I have a solution for $a \in (0,1]$ which cannot be used for $a\in (1,2)$.
Can one show that Fourier transform of $$ f_a(x) = a^{-2} \exp(-|x|^a), \qquad a \in (0,2)$$ is decreasing in $a$?
I have a solution for $a \in (0,1]$ which cannot be used for $a\in (1,2)$.
Too long for a comment.
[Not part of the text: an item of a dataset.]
Estimates, from a fitted model

For each compound: ML-estimated cell parameter a [Å]; ML-estimated bulk modulus [GPa]; ML-estimated thermal conductivity [W m⁻¹ K⁻¹]; ML-estimated Debye temperature Θ_D [kelvin]; ML-estimated highest phonon frequency [cm-1]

We have $ \widehat{f_a}(\xi)=\int_{\mathbb R} a^{-2} e^{-\vert x\vert ^a-ix \xi} dx= 2\int_0^{+\infty} a^{-2} e^{-x^a} \cos(x\vert\xi\vert)dx, $ so that $$ J_a(\xi)=-\frac{a^3}2\partial_a\widehat{f_a}(\xi)= \int_0^{+\infty} \bigl( 2 + x^a \ln (x^a)\bigr)e^{-x^a}\cos(x\vert\xi\vert)dx,\quad\text{and} $$ $$ aJ_a(\xi)=\int_0^{+\infty} t^{\frac 1a-1}\bigl( 2 + t \ln t\bigr)e^{-t}\cos(t^{1/a}\vert\xi\vert)dt. $$ We note that $ \frac d{dt}(t\ln t)=\ln t+1 $ which is positive iff $t>1/e$ so that $ 2+t\ln t\ge 2-\frac{1}{e}>0, $ proving that $J_a(0)>0$.
Remark. Positive values of $\xi$ remain to be checked. Note that for $\chi_0$ smooth equal to 1 near 0 and vanishing outside of $[0,1]$, we have $$ t^{\frac 1a-1}\bigl( 2 + t \ln t\bigr)e^{-t}=t^{\frac 1a-1}\bigl( 2 + t \ln t\bigr)e^{-t}\chi_0(t) +\psi(t), $$ where $\psi$ belongs to the Schwartz space, thus as well as its cosine transform. Somehow the main part of the integral is located near $t=0$ and $$ \int_0^{+\infty} \cos(2π s\vert\xi\vert) ds 2πa=π a\delta_0(\xi), $$ which is indeed positive for $a>0$.